Journal Theological Reflections Invites Submission to the Next Issue 22.1 The Sacred and the Secular in the Theopolitical Reference Frame of Central and Eastern Europe


Dear colleagues, Theological Reflections: Eastern European Journal of Theology is pleased to invite you to submit articles for publication in the next issue (22:1) on the topic: “The Sacred and the Secular in the Theopolitical Reference Frame of Central and Eastern Europe.”

Christian presence and activity in the political space are carried out in the context of the Christian's responsibility both to the eternal city of God and to earthly society. Since Augustine, the church, as the earthly manifestation of God's rule, has found its calling in sanctifying and strengthening relationships based on domination and submission. This approach, which was the basis of state formation, radically influenced the church's role in social and political life.

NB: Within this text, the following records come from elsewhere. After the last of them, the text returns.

Within ML-r2SCAN, the (210) Fe3In surface [No. 223] is found to have a work function of 4.2 eV.
Within ML-r2SCAN, the (110) ZrB8 surface [No. 139] is found to have a work function of 4.3 eV.
Within ML-r2SCAN, the (111) U3Zr2C5 surface [No. 12] is found to have a work function of 2.7 eV.
Within ML-r2SCAN, the (310) Nb4Ge3 surface [No. 140] is found to have a work function of 4.1 eV.
Within ML-r²SCAN+rVV10, the (10-17) HgGa2Te surface [No. 166] is found to have a work function of 4.3 eV.
Within ML-r2SCAN, the (2-1-13) Mn3GeSi5 surface [No. 149] is found to have a work function of 4.5 eV.
A (100)-oriented surface of uranium sesquinitride (U2N3) [No. 127] was studied in ML-r2SCAN, where its work function equals 3.0 eV.
the (001) Y4Te5 surface [No. 12] was studied in ML-r2SCAN, where its work function equals 3.7 eV.
the (100) Sc3Al6Co4Ru3 surface [No. 47] was studied in ML-r2SCAN, where its work function equals 4.2 eV.
Within ML-r2SCAN, the (10-11) surface of Fe2Al3 [R-3m] is found to have a work function of 4.2 eV.
The (01-11) surface of Al5BN4 [P3m1] was studied in ML-r2SCAN, where its work function equals 3.6 eV.
Within ML-r2SCAN, the (102) RuRh2 surface [No. 139] is found to have a work function of 4.9 eV.
Within ML-r2SCAN, the (100) surface of Sc12MgCo6 [Im-3] is found to have a work function of 3.1 eV.
Within ML-PBEsol, the (100) Cs2Ge surface [No. 15] is found to have a work function of 1.7 eV.
Within ML-r2SCAN, the (11-20) PrMnN3 surface [No. 167] is found to have a work function of 4.6 eV.
Within ML-PBEsol, the (11-20) Bi6O surface [No. 162] is found to have a work function of 4.0 eV.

At the ML-r²SCAN+rVV10 level, Ba2Mn2Sb2O in No. 194 shows an electron effective mass m* of 0.54 m0.
At the ML-r²SCAN+rVV10 level, Cs3NaSr2LaCl11 in No. 15 shows an electron effective mass m* of 26.4 m0.
At the ML-r2SCAN meta-GGA level, LaMg3N3 in No. 13 shows an electron effective mass m* of 0.71 m0.
According to ML-r²SCAN+U, Tl2NaVOF5 in I4mm has an electron effective mass m* of 9.3 m0.
At the ML-r2SCAN meta-GGA level, TlH2VO4 in P-1 shows an electron effective mass m* of 4.3 m0.
According to ML-r²SCAN+rVV10, Rb3KBeBr6 in R-3c has an electron effective mass m* of 0.39 m0.
At the ML-r2SCAN meta-GGA level, Sr2Sn in Fm-3m shows an electron effective mass m* of 0.41 m0.
At the ML-r²SCAN+rVV10 level, C4H8BF4N5 in No. 2 shows an electron effective mass m* of 5.4 m0.
At the ML-r²SCAN+rVV10 level, RbAt in Fm-3m shows an electron effective mass m* of 0.28 m0.
According to ML-r²SCAN+rVV10, Rb2Na2ZnSb2 in No. 166 has an electron effective mass m* of 0.242 m0.
According to ML-r²SCAN+U, Ca2BiVO6 in No. 36 has an electron effective mass m* of 4.0 m0.
According to ML-r²SCAN+rVV10, AuInMoS4 in P-1 has an electron effective mass m* of 0.73 m0.
According to ML-r2SCAN meta-GGA, RbCa2P3O10 in No. 15 has an electron effective mass m* of 0.52 m0.
According to ML-r2SCAN meta-GGA, Am2Zr2O7 in No. 227 has an electron effective mass m* of 6.0 m0.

Since the Enlightenment, leading philosophers and scholars have postulated that traditional theological dogmas, liturgical rituals, and sacred practices are products of the past and have no place in the modern era. Secularization, along with bureaucratization, rationalization, and urbanization, transformed medieval agrarian societies into modern industrial nations. Gradually, religion was pushed out of the political and public space and into private life. The sacred that permeated worldview, its intellectual foundations, and institutional forms seemed to have finally given way to secularized Western society.

However, at the end of the last century, the process of "desecularization" (P. Berger) or "the great return of religion" (V. Yelenskyi) began, and its role is steadily increasing in European and world politics. The growing political weight of religion and religious institutions is a paradoxical process, given the ongoing secularization, which is weakening its role in everyday life. 

Although the complex intertwining of religion and politics in the modern world has long been the focus of several academic disciplines, the editorial board of the journal considers it appropriate to devote this issue to the peculiarities of theological and political discourses in the post-theistic context of Central and Eastern Europe, where, on the one hand, the interaction of Christian churches with civil society is growing. On the other hand, churches are increasingly becoming participants and instruments of populist political movements, mainly on the right.

For a theological reflection on these issues, the editorial board invites authors to submit articles that address the following matters:

  • Peculiarities of the return of the sacred to public space in post-communist countries
  • Rethinking the dichotomy of the sacred/secular in contemporary political theology
  • Political populism, Christianity and threats to democracy
  • The relationship between human rights and Christianity in the socio-cultural matrix of Central and Eastern Europe
  • A new reading of the intersection of religious authority and political power in the cultures of Central and Eastern Europe
  • Sacralization of political power: theological fallacies and political threats
  • The interaction of the secular and the sacred in contemporary art and fiction of the region
  • A theological perspective on the concepts of desecularization and post-secularity, as well as their manifestations in the political sphere

We accept original and overview articles, as well as reviews that cover this complex topic. The length of the article should not exceed 5,000 words. 

The deadline for submission is February 15, 2024. The date of publication of the issue is April 15, 2024.